South's Anti-Union Mentality Fading as Economy Changes

UPS strike is one example of how the South's views on labor relations are shifting

August 7, 1997

Outside a large United Parcel Service facility, a crowd forms a picket line. Staccato chants fill the air. Union members blow "fighting for the future" whistles in protest.

It's Day 4 for striking Teamsters. Across the nation, sidewalks and parking lots host similar scenes as UPS and labor negotiators remain at an impasse.

But here in the capital of the historically anti-union South, the strike carries special symbolic importance. It and other union activity point up some of the profound economic changes the region has undergone of late and perhaps provide lessons for the future of America's struggling labor movement.

As more of the nation's manufacturing and population base has shifted to the South, unions have moved more aggressively into the region as well - a phenomenon often overlooked amid publicity about a pro-industry attitude that has allowed Southern states to woo manufacturing giants such as BMW and Mercedes to the area.
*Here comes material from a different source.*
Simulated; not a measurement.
{"formula": "Ca2IrGa2", "space_group": "C2/m", "property": "orbital make-up of the electronic states", "method": {"name": "r²SCAN, with Löwdin's projections of the states", "program": "our DFT code", "known_error": "In our tests on 61 crystals, our DFT code and VASP agreed within 0.05 eV on a centre and 1 point on a share nine times in ten, but another choice of orbitals often changes a share by 10 to 60% of itself, and typically moves a centre by 0.1 eV, or by 0.3 for an early metal's d and 0.7 for a metal's p."}, "notes": ["Our DFT code projects the states on free atoms' orbitals, made orthogonal by Löwdin's method, and our own script averages over energy, so counts and shares are approximate.", "A shell's centre is the mean energy of the middle 80% of its filled states, over all its element's atoms, and its marks are the means around their 10% and 90% points. Its count includes its share of the bonds, so a formally empty shell has one too.", "Energies are from the Fermi level, and states are counted down to −12 eV, or −17 for Ga 4s and Ga 4p. A shell may have gaps between its marks, so its centre is a mean and needn't be a level. Weight in a distant band can pull a mark far out, and the centre too.", "Densities of states are of both spins, and are converged to about 5%, except beside narrow peaks and in dips. Those at the Fermi level are averaged over about 0.1 eV, so beside a steep edge they take in its tail.", "The rest of the states lies in shells that aren't named, such as most elements' outer s, or in no orbital, as between the atoms. Most metals' empty p shells aren't projected on, so their neighbours' counts and shares take in part of that weight.", "The empty d shell of Ca is projected on for the shares, and not for the counts.", "The d shell of Ca is wide enough to take in part of the neighbours' states, so its weight at the Fermi level can be too high.", "These states are calculated without spin–orbit coupling, which would split Ir 5d."], "values": {"filled_shells": {"Ir 5d": {"electrons_per_atom": 8.3, "centre_eV": -2.48, "lower_mark_eV": -4.1, "upper_mark_eV": -1.2}, "Ga 4s": {"electrons_per_atom": 1.4, "centre_eV": -6.38, "lower_mark_eV": -8.1, "upper_mark_eV": -2.1}, "Ga 4p": {"electrons_per_atom": 2.6, "centre_eV": -2.31, "lower_mark_eV": -5.2, "upper_mark_eV": -0.4}}, "states_at_the_fermi_level_per_eV_per_atom": 0.43, "mean_states_per_eV_per_atom_in_ranges_from_the_fermi_level": {"−1.5 to 0 eV": 0.52, "−0.3 to 0 eV": 0.55, "0 to 0.3 eV": 0.5, "0 to 1.5 eV": 0.52}, "shares_at_the_fermi_level_percent": {"Ga 4p": 43, "Ca 3d": 27, "Ir 5d": 18, "Ga 4s": 3, "the rest": 9}, "states_at_the_fermi_level_per_eV_per_atom_of_its_element": {"Ca 3d": 0.29, "Ir 5d": 0.39, "Ga 4s": 0.032, "Ga 4p": 0.47}}, "structure": {"cell": {"a": 10.636, "b": 4.436, "c": 10.676, "beta": 118.07}, "sites": [["Ca", "4i", -0.0003, 0, 0.166], ["Ca", "4i", 0.1953, 0, 0.6181], ["Ir", "4i", 0.2811, 0, 0.1421], ["Ga", "4i", 0.341, 0, 0.9396], ["Ga", "4i", 0.5037, 0, 0.6227]], "relaxed_in": "r²SCAN", "starting_structure": "a calculated one from the Alexandria database"}, "ground_state": {"method": "r²SCAN", "program": "our DFT code", "energy_above_hull_meV_per_atom": 41, "magnetic_order": "none"}, "notes_on_the_results": {"notes": ["Within 1.5 eV of the Fermi level the density of states, per eV and atom and averaged over about 0.1 eV, is highest (0.64) at +0.45 eV. Within 1.5 eV of the Fermi level it is lowest (0.42) at +1.10 eV."]}, "run_times": {"this_property": ["Our DFT code, r²SCAN single point with density of states, 2 runs (10 atoms, 9×9×9 k-mesh, 17×17×17 k-mesh for the density of states): 1.8 to 1.9 min each on 16 vCPUs (AMD EPYC).", "Of these, the runs added for the analysis of the shells (methods run: r²SCAN) used 29 vCPU-minutes.", "Of these, the runs added for the analysis of the Fermi level (methods run: r²SCAN) used 30 vCPU-minutes.", "A calculation may also rest on runs that weren't added for it."]}}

"The South is very important to the national union scene," says Kate Bronfenbrenner at the New York State School of Industrial and Labor Relations at Cornell University. "So much work has moved there..."

Historically weak unions

A generation ago, the UPS picket lines and rallies that now dot Atlanta would have garnered more ridicule than sympathy.

For two reasons, unions held only a crumbling foothold in the region until the 1970s. First, industry in the South has traditionally depended on low wages. Second, politics have been dominated by business leaders, who have held down unions.

Race and the lack of ethnic diversity also played a role in keeping unions out of the political structure.

"In the North," says historian Jonathan Prude, "different ethnic groups organized themselves occupationally, so the stake in having a good wage became bound up in ethnic politics and in ethnic self-consciousness."

In the South, by contrast, race often kept workers from forging solidarity. And management used race as a dividing tool. "For workers who talked of unionizing, the retort often was, 'We don't need you, we'll hire black workers,' " says Professor Prude at Atlanta's Emory University.

That all began to change as the civil rights movement improved race relations, as high-tech jobs began moving south, and as the region entered an economic boom that has drawn in millions of outsiders.

But even today, the South's political and business structures remain formidably opposed to unions. Most Southern states are so-called right-to-work states, meaning that no one can be required to join a union.

Even after a group of workers votes to unionize, the union cannot force them to pay dues. In addition, the majority of the nation's 13 states that don't have laws protecting unions are in the South.

Lessons for the movement

In some cases, says Ms. Bronfenbrenner, those obstacles have made Southern labor campaigns models of what today's national labor movement should look like in a time of union decline.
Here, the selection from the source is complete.